*** Source text
In response to Marci's query whethere there is some limit on what prisons must do, of course there is.  No one says the prisoners win every case; that is her straw man.  Some diet claims are insincere; some demand that the religious requirements be met in a different way, although the prison has already met them; some may be too expensive, although I want the court to seriously look at the evidence on that.
 
The right to kosher and halel food is so sensible that it has largely survived the lack of any doctrinal basis after Turner and Smith.  RLUIPA grounds those claims again, and of course it reaches some of them.  Some prisons insisted on pouring pork drippings over everything until they got sued; objecting to that is a dietary claim that Marci would apparently reject.  Claiming that RLUIPA does not require the prison to "pay for any dietary request" makes sense only if one intends to nullify the Act by "interpretation" now that the Court has refused to nullify it on a constitutional challenge. 
 
Doug
 
 
 
Are you taking the position that RLUIPA places a burden on every prison to accommodate every religious diet request?  I don't see how RLUIPA creates a requirement that the prison pay for any dietary request.  There are literally hundreds of diet variations among the many religions.   No prison can cover them all, and there has to be some limit to what prisons must do, right?  
 
Marci
 
 
In a message dated 6/1/2005 10:47:25 A.M. Eastern Standard Time, [EMAIL PROTECTED] writes:
The rules of construction in the text of the statute actually address this issue.  They say that the act neither creates nor precludes a right to have the state fund a religious organization or pay for a religious activity, but the state does have to pay the costs of removing substantial burdens on religious activity.

Douglas Laycock
University of Texas Law School
727 E. Dean Keeton St.
******
According to the email exchange on RLUIPA and prison diets, what did some prisons insist on pouring over everything until they got sued?
*** Data excerpts
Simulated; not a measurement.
{"formula": "Cu4GeP10", "space_group": "R3m", "property": "band gap", "method": {"name": "HSE06, without phonons or spin–orbit coupling, but for the values that name the coupling", "program": "dft", "known_error": "In our tests on 80 compounds of Cu or Ag, HSE06 missed the measured gap by 0.35 eV on average, and was usually too narrow."}, "notes": ["Coordinates of k are in the reciprocal axes of the conventional cell."], "values": {"band_gap_eV": 0.71, "gap_type": "indirect", "valence_top_at": "Γ", "conduction_bottom_at": "zone-boundary point k = (0, 0, 1.5)", "least_direct_gap_eV": 1.44, "least_direct_gap_at": "zone-boundary point k = (0, 0, 1.5)", "band_gap_with_spin_orbit_eV": 0.71}, "structure": {"cell": {"a": 7.232, "c": 17.896}, "sites": [["Cu", "3a", 0, 0, 0], ["Cu", "9b", 0.1588, 0.8412, 0.2094], ["Ge", "3a", 0, 0, 0.4124], ["P", "3a", 0, 0, 0.8737], ["P", "9b", 0.1629, 0.8371, 0.8326], ["P", "9b", 0.1657, 0.8343, 0.711], ["P", "9b", 0.1704, 0.8296, 0.3331]], "relaxed_in": "r²SCAN", "starting_structure": "a guess, made by putting other elements into another crystal's structure, and relaxing or resizing it with learned potentials"}, "ground_state": {"method": "r²SCAN", "program": "dft", "energy_above_hull_meV_per_atom": 24, "band_gap_eV": 0.24, "magnetic_order": "none"}, "notes_on_the_results": {"notes": ["Spin–orbit coupling doesn't change the gap in r²SCAN on this structure, and so is taken not to change HSE06's."]}, "run_times": {"this_property": ["HSE06 single point with band energies (15 atoms, 4×4×4 k-mesh, bands at 1 k-point): 29 s on 16 vCPUs (AMD EPYC).", "r²SCAN+SOC single point with band energies (15 atoms, 4×4×4 k-mesh, with a search for the band edges over many further k-points): 39 s on 16 vCPUs (AMD EPYC).", "Together these used 18 vCPU-minutes.", "Of these, the runs added for a study of the band edges with spin–orbit coupling (methods run: r²SCAN+SOC) used 10 vCPU-minutes.", "A calculation may also rest on runs that weren't added for it."]}}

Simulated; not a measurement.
{"formula": "C26H24Cl6Ga2P2", "space_group": "P-1", "property": "Bader charges", "method": {"name": "r²SCAN+rVV10, with Bader's analysis of the density", "program": "our DFT code", "known_error": "In our tests on over 100 crystals, our DFT code's and VASP's mean charges of an element differed by 0.01 e in the median, and by about 0.3 e at most, in perchlorates, where our DFT code's match a calculation with all the electrons."}, "notes": ["Sites are numbered by element in the order of the structure's list, and are given only where an element's atoms differ by 0.05 e or more.", "A Bader charge is not an oxidation state: in a salt it's usually smaller, and in an alloy it also counts how the atoms share the space.", "Our own script averages the atoms' charges, and gives any maximum of the density on a bond between two like atoms of a non-metal or metalloid to those atoms.", "The remaining notes are on the crystal's structure and ground state.", "In a crystal of molecules, the gap in r²SCAN+rVV10 was typically 35 to 45% narrower than by G₀W₀ in our tests."], "values": {"mean_charges_e": {"Ga": 1.48, "C": -0.18, "P": 1.81, "H": 0.08, "Cl": -0.62}, "charges_of_unlike_sites_e": {"C1": -0.01, "C2": -0.03, "C3": -0.03, "C4": -0.02, "C5": -0.02, "C6": -0.02, "C7": -0.73, "C8": -0.04, "C9": -0.02, "C10": -0.04, "C11": -0.04, "C12": -0.62, "C13": -0.72}, "mean_basin_volumes_Å3": {"Ga": 11.4, "C": 11.8, "P": 11.1, "H": 6.6, "Cl": 34.9}}, "structure": {"cell": {"a": 8.06, "b": 9.385, "c": 11.635, "alpha": 66.89, "beta": 77.57, "gamma": 65.87}, "sites": [["Ga", "2i", 0.1767, 0.2888, 0.2765], ["C", "2i", 0.0991, 0.1309, 0.8083], ["C", "2i", 0.1452, 0.0854, 0.9295], ["C", "2i", 0.2076, 0.0388, 0.7328], ["C", "2i", 0.2991, 0.9474, 0.9761], ["C", "2i", 0.3378, 0.4033, 0.8111], ["C", "2i", 0.351, 0.5544, 0.7913], ["C", "2i", 0.3642, 0.9017, 0.7786], ["C", "2i", 0.4012, 0.4971, 0.3656], ["C", "2i", 0.4163, 0.6472, 0.3454], ["C", "2i", 0.4097, 0.8558, 0.9011], ["C", "2i", 0.4536, 0.3029, 0.7431], ["C", "2i", 0.4768, 0.9225, 0.5174], ["C", "2i", 0.4816, 0.604, 0.7027], ["P", "2i", 0.4821, 0.21, 0.3199], ["H", "2i", -0.0212, 0.2382, 0.7722], ["H", "2i", 0.0608, 0.1572, 0.9883], ["H", "2i", 0.1686, 0.0754, 0.639], ["H", "2i", 0.236, 0.3651, 0.8797], ["H", "2i", 0.261, 0.6322, 0.8447], ["H", "2i", 0.2973, 0.4605, 0.4333], ["H", "2i", 0.3244, 0.7257, 0.3978], ["H", "2i", 0.3334, 0.9119, 0.0709], ["H", "2i", 0.3349, 0.9536, 0.502], ["H", "2i", 0.4437, 0.1842, 0.7604], ["H", "2i", 0.4381, 0.1547, 0.5389], ["H", "2i", 0.4694, 0.2507, 0.0625], ["Cl", "2i", 0.0034, 0.3479, 0.4355], ["Cl", "2i", 0.146, 0.5016, 0.1044], ["Cl", "2i", 0.1415, 0.085, 0.2521]], "relaxed_in": "r²SCAN+rVV10", "starting_structure": "a measured one from the Crystallography Open Database"}, "ground_state": {"method": "r²SCAN+rVV10", "program": "our DFT code", "energy_above_hull_meV_per_atom": 112, "magnetic_order": "none"}, "notes_on_the_results": {"notes": ["The basins leave out 3% of the cell, where the density is under 0.001 electrons per bohr³."]}, "run_times": {"this_property": ["Our DFT code, r²SCAN+rVV10 single point with Bader charges (60 atoms, 60 k-points): 33 s on 16 vCPUs (AMD EPYC)."]}}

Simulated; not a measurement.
{"formula": "CaFeO3", "space_group": "R-3c", "property": "band gap", "method": {"name": "HSE06, without phonons or spin–orbit coupling", "program": "dft", "known_error": "In our tests HSE06 and r²SCAN disagreed on which magnets are half-metals, as on Co₂MnSi and Co₂FeSi, and we have no test of one spin's gap against measurement."}, "notes": ["HSE06 exaggerates a metal's splitting of the spins, and can make a half-metal of one that really has no such gap, or no moments.", "The calculation keeps the crystal's symmetry, so it could miss a gap that needs orbitals or charges to order, or atoms to pair.", "The remaining notes are on the crystal's structure and ground state.", "r²SCAN+U can choose the wrong magnetic order, or give one to a crystal that really has none."], "caution": "The crystal's structure or ground state is in some doubt; see the notes after the results.", "structure": {"cell": {"a": 5.367, "c": 12.894}, "sites": [["Ca", "6a", 0, 0, 0.25], ["Fe", "6b", 0, 0, 0], ["O", "18e", 0.437, 0, 0.25]], "relaxed_in": "r²SCAN+U (U = 2.5 eV on Fe)", "starting_structure": "a calculated one from the Open Quantum Materials Database"}, "values": {"band_gap_eV": 0.0, "gap_of_one_spin_eV": 2.39, "sizes_of_the_largest_moments_within_atomic_spheres_μB": {"Fe": 3.51}}, "measured": ["Measured on CaFeO3 (Pnma): ordered moment 3.5 μB (for Fe, the larger of two Fe moments, in a spiral model, at 15 K, by neutron diffraction, on a powder)."], "ground_state": {"method": "r²SCAN+U", "program": "dft", "energy_above_hull_meV_per_atom": 9, "band_gap_eV": 0.0, "magnetic_order": "ferromagnetic"}, "notes_on_the_results": {"notes": ["The valence and conduction bands overlap, by at least 0.65 eV.", "It is a half-metal in HSE06: the minority spin has a gap of 2.39 eV, with the Fermi level about 1.1 eV above the gap's lower edge.", "In r²SCAN+U it is a half-metal too.", "The remaining notes are on the crystal's structure and ground state.", "The crystal lies 9 meV per atom above another structure of this formula, one from the Materials Project in space group Pnma.", "The Fe ions lie on a symmetry axis and, by a rough count from the net moment, may have their d level partly filled, and no run started from a Jahn–Teller distortion that alternates from ion to ion. So r²SCAN+U could have missed a gap that needs such a distortion, or an order of the orbitals or charges.", "The crystal comes out as a metal with its U, which suits insulators: a U favours moments, and an order of charges or orbitals that would open a gap can be missed."]}, "run_times": {"this_property": ["HSE06 single point with band energies, 2 runs (10 atoms, 5×5×5 k-mesh, spin-polarised): 31 s (bands at 10 k-points) and 34 s (bands at 11 k-points) on 16 vCPUs (AMD EPYC).", "PBEsol+U single point, 6 runs (10 atoms, 3×3×3 k-mesh, spin-polarised): 3 to 4 s each on 4 vCPUs (Intel Xeon), summing to 22 s.", "PBEsol+U search for the lowest filling of the orbitals (10 atoms, 3×3×3 k-mesh, spin-polarised, light settings): 2 s on 4 vCPUs (Intel Xeon).", "Together these used 19 vCPU-minutes."]}}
******
Response to the exercise: Pork drippings.